Reagan-Gorbachev duel: risks of delay

RONALD Reagan has just 2 years until his successor is chosen. Mikhail Gorbachev presumably has much longer before his replacement arrives. So it should not be surprising that Mr. Reagan seeks to speed the pace of superpower bargaining. By announcing he would abandon SALT II treaty limitations on strategic weapons later this year, the American President resorted to a shock tactic against Mr. Gorbachev's strategic planners.

The Reagan threat is high-stakes brinkmanship. If the tactic doesn't work, the US President will see the window in which he can use the results of his nearly six years of arms buildup to bargain for a historic arms reduction begin to close.

The Reagan team appears to be willing to take that risk for the possibility of a big payoff. (Hawks among them are willing to take the risk for its own sake.) There would certainly be such a payoff if Politburo leaders should accept a compromise deal on both strategic offense and defense. That could include long-range and medium-range missile reduction, and allowable ``star wars'' research.

Moscow's leader at the Geneva arms talks, Viktor Karpov, has offered new details to flesh out Mr. Gorbachev's generalized speech proposing 50 percent cuts in nuclear missiles in Europe as a step toward a vague zero-nuclear-weapons future. Both sides claim to be aiming toward such a zero option. Neither really is.

It remains to be seen whether the Karpov elaboration is the bargaining step the White House-Defense-State planners have been watching for since last September.

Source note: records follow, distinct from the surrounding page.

Calculated properties

PBEsol gives a 4-atom Rh cluster on θ-TaN(0001) with a full layer of NH in the sites of the next N (most stable three-dimensional or standing geometry) (remark: an idealized termination) a shortest Rh-Rh bond length in the cluster of 2.40 angstrom, a min. distance to a surface nitrogen atom of 2.14 angstrom, a Q_Bader of the cluster of 0.11 e, a net Hirshfeld spin moment of the cluster of 0.0 Bohr magnetons and an E_adh, frozen free-cluster reference (positive = bound) of 2.62 eV.
PBE0-D3(BJ)//ωB97X-D3(BJ) gives the dissociation of gaseous Co(CO)(NO)(OH2) into Co(NO)(OH2) and CO (remark: not checked against measurements) a BDE(0 K) of 1.56 eV.
BEEF-vdW on rev-vdW-DF2 geometries predicts that an ordered monolayer of the phosphonic acid C4H11O3P (R-PO(OH)2 → RPO3* + H2, R = butyl) on bare W(110) (4.04 molecules per nm², 2 per cell) (remark: not checked against measurements) has a SAM formation energy per molecule vs the unfunctionalized surface and gas-phase precursor (negative if exothermic) of -3.21 eV and a work function of the unfunctionalized surface of 5.07 eV.
optB88-vdW on rev-vdW-DF2 geometries gives an ordered monolayer of the thiol C18H38S (R-SH → RS* + ½ H2, R = octadecyl) on Cu(100) (clean surface) (4.51 molecules/nm², 2 per cell) (remark: this kind of calculation missed its lab check; without the metal adatoms that real thiolates bind; such changes were mostly too negative; noisy by about 0.05 eV) a change in work function after coating (Δφ) of -1.84 eV.
PBEsol ΔSCF on r²SCAN+rVV10 geometries predicts that a Cl atom (in Cl3Si; bonded to Si; one of 3 alike) of reacted SiCl4 (split into Cl3Si (on O) and Cl (on Hf)) on OH-terminated amorphous HfO2 (6.7 OH nm⁻²) (0.84 nm⁻² coverage) (remark: not checked against measurements; one small patch, and a learned potential made the glass; other products may be lower) has a Cl 2p3/2 binding energy minus that of Cl bonded to Si in gaseous SiCl4 of -1.69 eV.
PBE0-D3(BJ) on r²SCAN+rVV10 geometries gives the reaction Si-C + H2 → Si-H + H-C of one molecule with one Si-C bond in organosilicate glass (SiCOH) with CH2 as a quarter of its bridges (modelled as Si32C16O48H32) (at one 1.88 Å bond picked as typical, with the attacked Si bonded to 2 O and 2 C, and the leaving C to 2 H and 2 Si at angles of 107°, 108° and 118° to the bond) (remark: barely checked against measurements; the glass is a bond-switching model; other bonds change too; probably about 0.2 eV too low, to judge by coupled cluster on molecules) a TS energy (relative to the isolated molecule and bare glass) of 2.92 eV and an activation barrier ΔE‡ referenced to the molecule's most stable precursor state at the bond of 3.05 eV.
r²SCAN+rVV10 on rescaled r²SCAN geometries predicts that H bound to the Ni vacancy in NiSi (Pnma) (H adjacent to 1 Ni and 1 Si, including the cost of creating the Ni vacancy, relative to gas-phase H2 and pure nickel) (remark: not checked against measurements) has a dissolution energy neglecting zero-point vibrations of 2.76 eV and a dissolution energy with r2SCAN zero-point correction of 2.81 eV.
transition-state theory on ωB97M-V//r²SCAN+rVV10 predicts that bis(ethylcyclopentadienyl)ruthenium adsorbed on a full inhibitor layer of dichlorodimethylsilane (bound by SiMe2Cl2 + H* → SiC2H6Cl* + HCl; 2.8 per nm²), less one molecule per cell, on amorphous SiO2 surface with an OH density of 4.1 nm⁻² (surface cell area 1.45 nm²) (remark: not checked against measurements; one patch of a glass that a learned potential made; the slab has a lower form; with estimated vibrations) has an Arrhenius Ea for molecular desorption at 250 °C of 0.87 eV, a base-10 logarithm of the rate constant for desorption of the intact molecule in s⁻¹ at 150 °C of 7.8, a base-10 logarithm of the rate constant for desorption of the intact molecule in s⁻¹ at 250 °C of 9.8 and a base-10 logarithm of the rate constant for desorption of the intact molecule in s⁻¹ at 350 °C of 11.2.
r²SCAN+rVV10 predicts that fluorinated wurtzite ZnO(0001), with 5.6 bridging F per nm², after replacing 5.5 O per nm² by 2 F each (1.08 nm² cell) (remark: the polar slab has an unscreened field) has a number of back bonds broken in the simulation cell of 0.0.
ωB97M-V//ωB97X-D3(BJ) predicts that the gas-phase ion-pair formation e⁻ + InMe2(NMe3) → InMe2⁻ + NMe3⁺ + e⁻ (remark: not checked against measurements) has a thermochemical onset at 0 K of 7.18 eV.
r²SCAN-D4//PBE0-D3(BJ) predicts that the gas-phase reaction Al(CH3CH(CH2)CH3)2Cl → Al(CH3CH(CH2)CH3)Cl + CH3CH(CH2)CH3 (remark: not checked against measurements) has a reaction enthalpy at 298 K of 299.3 kJ mol⁻¹.
ωB97M-V//ωB97X-D3(BJ) predicts that the gas-phase ion-pair formation e⁻ + TaCl(OMe) → Ta(OMe)⁺ + Cl⁻ + e⁻ (remark: not checked against measurements; a ground state's spin is unsure; spin-contaminated) has a thermochemical onset at 0 K of 8.48 eV.
r2SCAN predicts that interstitial O in amorphous InGaZnO4 (at a site where it rests at charge 0 as a peroxide ion, with O bonded to Ga at 1.96 Å, Zn at 2.07 Å, In at 2.38 Å, and O bonded to Ga at 2.05 Å, Ga at 2.12 Å, In at 2.38 Å) (remark: a learned potential made the glass; not checked against measurements, and a related check on crystals missed; a single hole may be bound too weakly; one site in one model; includes a lasting rearrangement of the glass) has an effective U parameter (correlation energy) of -0.25 eV.
PBEsol + dilute-defect thermodynamics gives the Ni self-interstitial in Ni2Si (Pnma) (remark: not checked against measurements; a host atom left its site as it relaxed; may depend on the cell's size) an effective E_f of the defect in stoichiometric material at low T of 3.42 eV.
LDA gives wurtzite-type AlN with erbium substituted on 25% of the cation sites (0 GPa, one Al36Er12N48 quasirandom supercell, spatially uniform +P to −P switching through P6_3/mmc) (remark: not checked against measurements) a switching barrier Eb of 182.4 meV per formula unit, an end-point energy difference of the switching path (final minus initial) at fixed dopant arrangement of 8.9 meV per formula unit and a spontaneous polarisation along c, taken as half the switched charge of 114.2 μC cm⁻².
optB88-vdW//rev-vdW-DF2 gives N2H4* dissociation to 2 NH2* on the Rh(111) surface covered with 2.0 CH2CHCH2 per nm² (supercell area of 1.01 nm²) (remark: the same calculation in rev-vdW-DF2 missed its lab check on clean surfaces' barriers; any barrier to entering the layer is left out) a saddle-point energy with respect to the gaseous reactant of -0.91 eV.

What does seem certain is that while time presses the Reagan team, economics press Gorbachev and company.

Soviet production figures for the four months preceding the Chernobyl power plant explosion must have looked tantalizingly good for Kremlin leaders. Fertilizer output was up 11 percent over the previous year's period; steel up 8 percent (although tapering off by April); metal-cutting tools up 14 percent; cement up 8 percent; tractors up 6 percent; electricity up 4 percent; natural gas up 7 percent; meat up 8 percent. Even the laggard petroleum industry showed response to Gorbachev's personal badgering, turning in a 2 percent increase for the four-month period (rising to 2.5 percent for April).

Harvard's Russian Research Center Newsletter, which watches these monthly production figures, terms the growth ``impressive.'' It points out that Soviet planners are not erecting Potemkin statistics. On the contrary, the mood of self-criticism persists, and the production increase announcements are accompanied by warnings that the figures for the first months of 1985 may have been unusually low because of persistently harsh weather.

But specialists believe the cuts in power supply associated with the Chernobyl accident will dent this encouraging display of Gorbanomics when the May figures become available shortly.

The hard-driving general secretary and his closest advisers face a dilemma. The growth of the economy in the 15 months since he took office is encouraging enough to tempt them to proceed on course without resorting to more basic economic reforms of the Chinese type. But in the long run that lack of reform would restrict economic growth.

Meanwhile, if electric power growth is hampered by a rein on nuclear power plants, vital growth in the machine tool industry would be slowed. That growth is central to Gorbachev's plans. And that, in turn, might increase the temptation to strike a bargain on arms in order to concentrate more resources on the sinews of retooling.

Another factor in the equation facing Kremlin tacticians is their assessment of the strength of America's position. Gorbachev may be tempted to strike a deal in order to get on with his own massive retooling plans. But he must be almost as strongly inclined to wait and see if Washington's NATO allies and the Congress won't undercut the SALT-abandonment tactic.

Before Gorbachev took office, the Soviet Union had achieved a kind of negative grand slam. Its policies had simultaneously alienated Western Europe, the US, Japan, and China -- a risky position. Recently Washington has seemed bent on a similar negative grand slam. In short order it has irritated Western Europe, Japan, Mexico, and Canada by assorted military and economic moves.

Such family quarrels are usually cyclical. They seem unlikely to change fundamentals. But they could affect the timing of Kremlin responses. And the White House timetable calls for summit No. 2 to take place before the end of 1986. It also calls for the summit to steer clear of the US midterm elections. Those elections look increasingly important to Reagan in foreign-policy as well as domestic-policy terms. If the President should encounter traditional second-midterm losses, Gorbachev might conclude that the new Congress will slow the pace of the Reagan arms buildup to the point where an arms deal isn't urgent. (Democratic Congressman Dante Fascell, chairman of the House Foreign Affairs Committee tried to disabuse Kremlin leaders of that notion when he was in Moscow last winter.)

The second and third summits won't have much meaning if US-Soviet understandings on offensive and defensive strategic arms are not part of the package, along with trade and other matters.

A scenario can be drawn in which the superpowers suddenly strike a bargain as late as 1987. But that is unlikely if they don't begin to move closer to a deal in the next six months.

Earl W. Foell is editor in chief of The Christian Science Monitor.